*EXTRACT PROVIDED:*
= = = =

Brad Cloepfil of Allied Works designs a permanent home for the Portland Institute of Contemporary Art.

Jen Renzi -- Interior Design, 4/1/2001 12:00:00 AM

SINCE ITS INCEPTION in 1995, the Portland Institute of Contemporary Art (PICA) has fulfilled its mission—bringing experimental works directly to the community—by mounting temporary installations and performances in vacant warehouses throughout the city. Although this nomadic existence bestowed a certain renegade aura befitting a cutting-edge cultural institution, the lack of a permanent exhibition facility began inhibiting PICA's development, particularly its visual arts programming. Luckily, a generous offer came from the advertising firm Wieden & Kennedy, a PICA supporter who saw the potential for creative synergy between the two organizations. Wieden & Kennedy offered the fledgling institution 8,500 sq. ft. in a reclaimed icehouse it had recently acquired for the agency's new headquarters and, in a stroke of largesse, waived the rent for the first three years.

Architect Brad Cloepfil, principal of Allied Works, was enlisted to conceptualize PICA's new home. "We wanted to give PICA an identity as a place, but to do so with a very light hand," he explains. "It was important to create an intention that would allow for an open reading as the organization grew." The design is a deliberate departure from the raw, industrial spaces where PICA had previously staged exhibitions. "Throughout the 20th century, contemporary art defined itself and its politics via found space," explains Cloepfil, who instead desired "to transcend the obvious."

The site's existing post-and-beam structure is downplayed throughout the series of rooms, which includes a 3,500-sq.-ft. gallery, ticket office, and workshop on the lower level, and administrative and resource areas above. In the double-height gallery, Cloepfil obscured the original timbered ceiling and columns with clean Sheetrock planes to create "a large shuttered box" within the warehouse core. "We had to address how to renew the single, primary exhibition space for every installation," says Cloepfil. They also had to accommodate a range of media—from video art to large-scale sculpture—and somehow work in additional display surfaces, since the corner space had wide expanses of 12-ft. windows. Cloepfil's solution was to design two-part sliding walls along the east and west, with finely tapered edges that appear paper-thin. The moveable partitions allow artists and curators to reconfigure the space as desired by altering points of entry, annexing adjacent rooms and corridors, and modifying the flow of daylight from behind. The ceiling gently slopes upwards toward the southeast corner, creating a triangular aperture that filters an additional sliver of brightness. Dramatic and subtly shifting light effects "become the life of the space," says Cloepfil.

= = = =

*TASK ITEM:*
Answer these questions using the article on the new home of the Portland Institute of Contemporary Art.
(a) For how long did Wieden & Kennedy waive the rent?
(b) How large is the gallery on the lower level?
(c) Toward which corner does the ceiling slope upwards?

= = = =

Simulation summary

PBEsol gives Pb4Ge3Sn in R3m an elastic modulus C33 of 65.56 GPa, an elastic modulus C44 of 14.06 GPa, a ν_VRH of 0.327, a longitudinal sound velocity vl (polycrystalline) of 2.883 km/s, an aggregate shear-wave velocity VS of 1.462 km/s and a θD from the mean sound velocity of 152.0 K. PBEsol gives VPd in Pmma (uniaxially strained by +1.5% along [100]) a cell parameter a of 4.387 angstrom, a lattice parameter b of 2.644 angstrom, a c of 4.734 angstrom, a density ρ of 9.517 g/cm^3, a mean nearest-neighbour distance of 2.644 angstrom and a shortest bond length from Pd to its first coordination sphere of 2.644 angstrom. HSE06 predicts that Ca3Mg3Zn2 in P-62m has a computed electronic band gap of 0.00 eV. LDA predicts that TiGaSb in P4/nmm has an atomic volume of 18.2 Å3/atom. PET-MAD-S 1.6 (machine-learned potential) predicts that In2GaTe3 in P-3m1 has a bulk modulus B0 of 39 GPa. r²SCAN+D3(BJ) predicts that SnVS3Se in P3m1 has a formation energy of -0.54 eV atom⁻¹. r2SCAN predicts that AlBN2 in Pmn2_1 has a lowest zone-center optical phonon frequency (negative if imaginary) of 295.1 cm-1, an isotropic average of the lattice thermal conductivity tensor at 300 K of 58.71 W/(m·K) and an orientation-averaged phonon thermal conductivity at 300 K for isotopically pure material of 59.93 W/(m·K). PBEsol predicts that MgZr2Rh in P4mm (uniaxially strained by +1% along [110]) has a lowest zone-center optical phonon frequency (negative if imaginary) of 125.8 cm-1. sX-LDA predicts that BeO in P42/mnm has a computed electronic band gap of 8.88 eV. When BeO (wurtzite, P63mc) is measured, the band gap is 10.6 eV. r2SCAN gives SrCaSn in F-43m a density ρ of 3.465 g/cm^3, a mean nearest-neighbour distance of 3.372 angstrom, a cell parameter a of 7.788 angstrom and a mean distance d_avg of the 8 nearest atoms from the Sn site of 3.372 angstrom. r2SCAN predicts that Ca3AgMg2 in P4/mmm has a density of states N(E) averaged over approximately EF ± 0.2 eV of 0.790 states/eV per atom, a direction-averaged ωp of 5.399 eV, a ħω_p,ab of 5.441 eV, a Drude plasma frequency for light polarized along c of 5.316 eV, a ⟨ρλ⟩ (orientational average) of 11.88 10⁻¹⁶ Ω m² and a bulk resistivity × MFP, basal plane of 11.65 10⁻¹⁶ Ω m². PET-OMat-S (machine-learned potential) gives Ag4CaAs2 in R-3m a formation energy of -0.30 eV atom⁻¹. EV93 gives BaYBS4 in C2/m a computed lowest direct band-gap energy E_dir of 1.921 eV. HSEsol gives LiGaSeS in I212121 (+1.5% biaxial strain in the (001) plane, other dimensions held) a lowest zone-center optical phonon frequency (negative if imaginary) of 90.12 cm-1. PBEsol predicts that PdCu4 in I4/m (uniaxially strained by +0.75% along [001]) has a density of states N(E) averaged over approximately EF ± 0.2 eV of 0.325 states/eV per atom, a strain energy of 0.181 meV/atom and a uniaxial tensile stress (negative in compression) of 0.612 GPa. MACE-MPA-0 (machine-learned potential) predicts that HfTi3P2 in I4mm (remark: without LO-TO splitting) has a top zone-centre optical mode of 338 cm-1. r2SCAN gives ordered In0.2Al0.8As0.4Sb0.6 in Cm (+2% strain along [010], no Poisson relaxation) a strain energy of 3.679 meV/atom and a uniaxial tensile stress (negative in compression) of 2.099 GPa. rVV10 predicts that HfPtSe3Te in P3m1 (under biaxial strain of +1.5% in the (0001) plane, other dimensions fixed) has a lowest zone-center optical phonon frequency (negative if imaginary) of 21.06 cm-1. r2SCAN gives ordered Hg0.25Zn0.75S0.25Te0.75 in P3m1 (+2.4% (10-10) biaxial strain) a lowest zone-center optical phonon frequency (negative if imaginary) of 23.82 cm-1. PET-OMAD-S (machine-learned potential) predicts that CsVOBrCl3 in P1 has an atomic volume of 27.8 Å3/atom. HSE06 gives CdHgS2 in C2 (-1.2% biaxial strain in the (010) plane) a computed electronic band gap of 1.66 eV. PET-MAD-S 1.6 (machine-learned potential) predicts that HfVSn in I4/mmm has an elastic modulus C44 of 62.82 GPa and a ν_VRH of 0.339. LDA gives TiCu2Al in P2/m a density of states N(E) averaged over approximately EF ± 0.2 eV of 0.901 states/eV per atom and a Fermi-surface average of vF of 2.986 10⁵ m/s. r2SCAN gives Pb3GeO6 in R-3 a lowest zone-center optical phonon frequency (negative if imaginary) of 74.97 cm-1, a one-third of the trace of the high-frequency dielectric tensor of 7.451 and a n_avg (long-wavelength limit, mean over directions) of 2.730. LDA predicts that TaTi3 in I4/mmm (on the lattice of TaAl3) has a density of states N(E) averaged over approximately EF ± 0.2 eV of 1.456 states/eV per atom and a Fermi-surface average of vF of 2.879 10⁵ m/s. r²SCAN+rVV10 gives ordered ZnS0.4Se0.2Te0.4 in Cm (+2% (001) biaxial strain) a strain energy of 5.600 meV/atom and an average in-plane stress (tensile positive) of 1.897 GPa. PET-OMat-S (machine-learned potential) predicts that MnCo4Pd in P2/m has a bulk modulus B0 of 269 GPa. r2SCAN predicts that Mg2SiTe2Se2 in Fmm2 has a formation energy of -0.82 eV atom⁻¹. r2SCAN gives Co2NiGe2 in R3m (uniaxially strained by -0.8% along [11-20]) a density of states N(E) averaged over approximately EF ± 0.2 eV of 0.488 states/eV per atom, a strain energy of 0.361 meV/atom and a uniaxial tensile stress (negative in compression) of -1.232 GPa. PBEsol gives MgCuP in F-43m a computed lowest direct band-gap energy E_dir of 0.807 eV. r2SCAN gives SrAg5Ga in I-4m2 a density ρ of 8.285 g/cm^3, a mean nearest-neighbour distance of 2.807 angstrom, a cell parameter a of 7.196 angstrom, a c of 5.393 angstrom and a mean distance d_avg of the 10 nearest atoms from the Ga site of 2.888 angstrom. PET-MAD-S 1.6 (machine-learned potential) gives Sc4SbTe4 in C2/m an atomic volume of 28.1 Å3/atom.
First-principles data

VNi₁₂Cu₃ [P4/mmm, no. 123] by r2SCAN => field gradient Vzz (V) -0.22 ×10²¹ V/m², field gradient's asymmetry (V) 0.00, quadrupole coupling size (V) 0.276 MHz, highest NQR line (V) 0.059 MHz
CePtZn [Pnma, no. 62] by r2SCAN => field gradient Vzz (Zn) -2.54 ×10²¹ V/m², field gradient's asymmetry (Zn) 1, quadrupole coupling size (Zn) 7.48 MHz, highest NQR line (Zn) 1.98 MHz
LaYMgZn [P4mm, no. 99] by r2SCAN => field gradient Vzz (La) -7.04 ×10²¹ V/m², field gradient's asymmetry (La) 0.00, quadrupole coupling size (La) 35.1 MHz, highest NQR line (La) 7.51 MHz, field gradient Vzz (Y) 2.74 ×10²¹ V/m², field gradient's asymmetry (Y) 0.00
ZnInGaSe₂S₂ [P1, no. 1] by r2SCAN => field gradient Vzz (Zn) -0.73 ×10²¹ V/m², field gradient's asymmetry (Zn) 0.77, quadrupole coupling size (Zn) 2.16 MHz, highest NQR line (Zn) 0.593 MHz, field gradient Vzz (In) 1.34 ×10²¹ V/m², field gradient's asymmetry (In) 0.16
C₁₂H₁₂F₅NO₄Ti [P1̄, no. 2] by r2SCAN+rVV10 => field gradient Vzz (N) -7.90 ×10²¹ V/m², field gradient's asymmetry (N) 0.00, quadrupole coupling size (N) 3.90 MHz, highest NQR line (N) 2.93 MHz, field gradient Vzz (Ti) -4.84 ×10²¹ V/m², field gradient's asymmetry (Ti) 0.64
AlCr₄S₈ [F4̄3m, no. 216] by r2SCAN => field gradient Vzz (Al) 0.00 ×10²¹ V/m², field gradient Vzz (Cr) -0.31 ×10²¹ V/m², field gradient's asymmetry (Cr) 0.00, quadrupole coupling size (Cr) 1.14 MHz, highest NQR line (Cr) 0.569 MHz
VSb(SeO3)4 [P21/c] by r2SCAN => field gradient Vzz (V) 7.67 ×10²¹ V/m², field gradient's asymmetry (V) 0.34, quadrupole coupling size (V) 9.65 MHz, highest NQR line (V) 2.04 MHz, field gradient Vzz (Sb) -5.07 ×10²¹ V/m², field gradient's asymmetry (Sb) 0.30
CeRhAl₄Si₂ [P4/mmm, no. 123] by r2SCAN => field gradient Vzz (Rh) 1.93 ×10²¹ V/m², field gradient's asymmetry (Rh) 0.54, field gradient Vzz (Al) 3.09 ×10²¹ V/m², field gradient's asymmetry (Al) 0.73, quadrupole coupling size (Al) 10.9 MHz, highest NQR line (Al) 3.03 MHz
Y₂Rh₃Ga₅ [Ibam, no. 72] by r2SCAN => field gradient Vzz (Y) 5.61 ×10²¹ V/m², field gradient's asymmetry (Y) 0.16
barite-type CaSO4 [Pnma] by r2SCAN => field gradient Vzz (Ca) -2.94 ×10²¹ V/m², field gradient's asymmetry (Ca) 0.52, quadrupole coupling size (Ca) 2.90 MHz, highest NQR line (Ca) 0.604 MHz, field gradient Vzz (S) -0.39 ×10²¹ V/m², field gradient's asymmetry (S) 0.24
spinel Tm₂CdS₄ by r2SCAN => field gradient Vzz (Cd) 0.00 ×10²¹ V/m², field gradient Vzz (S) 5.60 ×10²¹ V/m², field gradient's asymmetry (S) 0.00, quadrupole coupling size (S) 9.40 MHz, highest NQR line (S) 4.70 MHz
P-AuBr by r2SCAN+rVV10 => field gradient Vzz (Br) -39.9 ×10²¹ V/m², field gradient's asymmetry (Br) 0.68, quadrupole coupling size (Br) 298 MHz, highest NQR line (Br) 160 MHz
LaRhCu [Imma, no. 74] by r2SCAN => field gradient Vzz (La) 4.57 ×10²¹ V/m², field gradient's asymmetry (La) 0.46, quadrupole coupling size (La) 22.8 MHz, highest NQR line (La) 4.77 MHz, field gradient Vzz (Rh) -12.5 ×10²¹ V/m², field gradient's asymmetry (Rh) 0.90
TlCr(SO4)2 [P-3] by r2SCAN+U => field gradient Vzz (Tl) 6.30 ×10²¹ V/m², field gradient's asymmetry (Tl) 0.00, field gradient Vzz (Cr) -0.81 ×10²¹ V/m², field gradient's asymmetry (Cr) 0.00, quadrupole coupling size (Cr) 2.95 MHz, highest NQR line (Cr) 1.48 MHz
K₃AgSn₃Se₈ [P4/nbm, no. 125] by r2SCAN+rVV10 => field gradient Vzz (Ag) -0.87 ×10²¹ V/m², field gradient's asymmetry (Ag) 0.00
Cu₂TiS₃ [P2₁/m, no. 11] by r2SCAN+rVV10 => field gradient Vzz (Ti) -1.55 ×10²¹ V/m², field gradient's asymmetry (Ti) 0.93, quadrupole coupling size (Ti) 9.24 MHz, highest NQR line (Ti) 1.80 MHz
Fr8AmO6 [R-3] by r2SCAN+rVV10 => field gradient Vzz (O) 2.60 ×10²¹ V/m², field gradient's asymmetry (O) 0.27, quadrupole coupling size (O) 1.61 MHz, highest NQR line (O) 0.476 MHz
TlCu₆O₈Br [Fm3̄m, no. 225] by r2SCAN => field gradient Vzz (Tl) 3.05 ×10²¹ V/m², field gradient's asymmetry (Tl) 0.14, field gradient Vzz (Cu) -6.90 ×10²¹ V/m², field gradient's asymmetry (Cu) 0.20, quadrupole coupling size (Cu) 36.7 MHz, highest NQR line (Cu) 18.5 MHz
Na₃Y₃PdO₈ [R3̄m, no. 166] by r2SCAN => field gradient Vzz (Na) -0.78 ×10²¹ V/m², field gradient's asymmetry (Na) 0.22, quadrupole coupling size (Na) 1.95 MHz, highest NQR line (Na) 0.983 MHz, field gradient Vzz (Y) 12.9 ×10²¹ V/m², field gradient's asymmetry (Y) 0.10
Tl₂PbZrS₄ [C2/c, no. 15] by r2SCAN+rVV10 => field gradient Vzz (Tl) -6.58 ×10²¹ V/m², field gradient's asymmetry (Tl) 0.95, field gradient Vzz (Pb) 3.91 ×10²¹ V/m², field gradient's asymmetry (Pb) 0.29, field gradient Vzz (Zr) 0.65 ×10²¹ V/m², field gradient's asymmetry (Zr) 0.06
FrBiCl₁₄ [P1, no. 1] by r2SCAN+rVV10 => field gradient Vzz (Fr) 7.78 ×10²¹ V/m², field gradient's asymmetry (Fr) 0.31, field gradient Vzz (Bi) -26.4 ×10²¹ V/m², field gradient's asymmetry (Bi) 0.77, quadrupole coupling size (Bi) 270 MHz, highest NQR line (Bi) 42.7 MHz
Dy₃Sc₂S₇ [C2/m, no. 12] by r2SCAN => field gradient Vzz (Sc) -0.49 ×10²¹ V/m², field gradient's asymmetry (Sc) 0.02, quadrupole coupling size (Sc) 2.63 MHz, highest NQR line (Sc) 0.563 MHz
BaPdPtAl [R3m, no. 160] by r2SCAN => field gradient Vzz (Ba) -16.6 ×10²¹ V/m², field gradient's asymmetry (Ba) 0.00, quadrupole coupling size (Ba) 94.5 MHz, highest NQR line (Ba) 47.3 MHz, field gradient Vzz (Pd) 6.98 ×10²¹ V/m², field gradient's asymmetry (Pd) 0.00
C₁₇H₁₃ClCuN₂O₆ [P1̄, no. 2] by r2SCAN+rVV10 => field gradient Vzz (Cu) -7.55 ×10²¹ V/m², field gradient's asymmetry (Cu) 0.26, quadrupole coupling size (Cu) 40.2 MHz, highest NQR line (Cu) 20.3 MHz, field gradient Vzz (Cl) 0.61 ×10²¹ V/m², field gradient's asymmetry (Cl) 0.89
MnAl₂I₆Cl₂ [C2/m, no. 12] by r2SCAN+U+rVV10 => field gradient Vzz (Mn) 2.43 ×10²¹ V/m², field gradient's asymmetry (Mn) 0.09, quadrupole coupling size (Mn) 19.4 MHz, highest NQR line (Mn) 5.81 MHz, field gradient Vzz (Al) -1.01 ×10²¹ V/m², field gradient's asymmetry (Al) 0.65
CoZnSn [P2₁/m, no. 11] by r2SCAN => field gradient Vzz (Co) 3.30 ×10²¹ V/m², field gradient's asymmetry (Co) 0.99, quadrupole coupling size (Co) 33.5 MHz, highest NQR line (Co) 6.41 MHz, field gradient Vzz (Zn) 5.93 ×10²¹ V/m², field gradient's asymmetry (Zn) 0.90
La₅Al₂ [Ibam, no. 72] by r2SCAN => field gradient Vzz (Al) 0.38 ×10²¹ V/m², field gradient's asymmetry (Al) 0.19, quadrupole coupling size (Al) 1.35 MHz, highest NQR line (Al) 0.401 MHz
C₈H₁₉N₃O₂SSn₂ [P1̄, no. 2] by r2SCAN+rVV10 => field gradient Vzz (S) 22.1 ×10²¹ V/m², field gradient's asymmetry (S) 0.46, quadrupole coupling size (S) 37.1 MHz, highest NQR line (S) 19.2 MHz
ThPa2O6 [P-3m1] by r2SCAN => field gradient Vzz (Th) 5.16 ×10²¹ V/m², field gradient's asymmetry (Th) 0.00, quadrupole coupling size (Th) 388 MHz, highest NQR line (Th) 116 MHz
Y₂Cu₆Ga [P3̄m1, no. 164] by r2SCAN => field gradient Vzz (Y) -1.36 ×10²¹ V/m², field gradient's asymmetry (Y) 0.00, field gradient Vzz (Cu) 1.98 ×10²¹ V/m², field gradient's asymmetry (Cu) 0.38, quadrupole coupling size (Cu) 10.5 MHz, highest NQR line (Cu) 5.40 MHz
Li₂VF₅·H₂O [P1̄, no. 2] by r2SCAN+U => field gradient Vzz (V) -8.61 ×10²¹ V/m², field gradient's asymmetry (V) 0.16, quadrupole coupling size (V) 10.8 MHz, highest NQR line (V) 2.31 MHz, field gradient Vzz (O) -12.3 ×10²¹ V/m², field gradient's asymmetry (O) 0.78
Sc5Pd4Ge6 [Immm] by r2SCAN => field gradient Vzz (Pd) 5.08 ×10²¹ V/m², field gradient's asymmetry (Pd) 0.32, quadrupole coupling size (Pd) 81.1 MHz, highest NQR line (Pd) 23.9 MHz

= = = =

*WRITTEN ANSWER:*
(a) Wieden & Kennedy waived the rent for the first three years.
(b) The gallery is 3,500 sq. ft.
(c) The ceiling slopes upwards toward the southeast corner.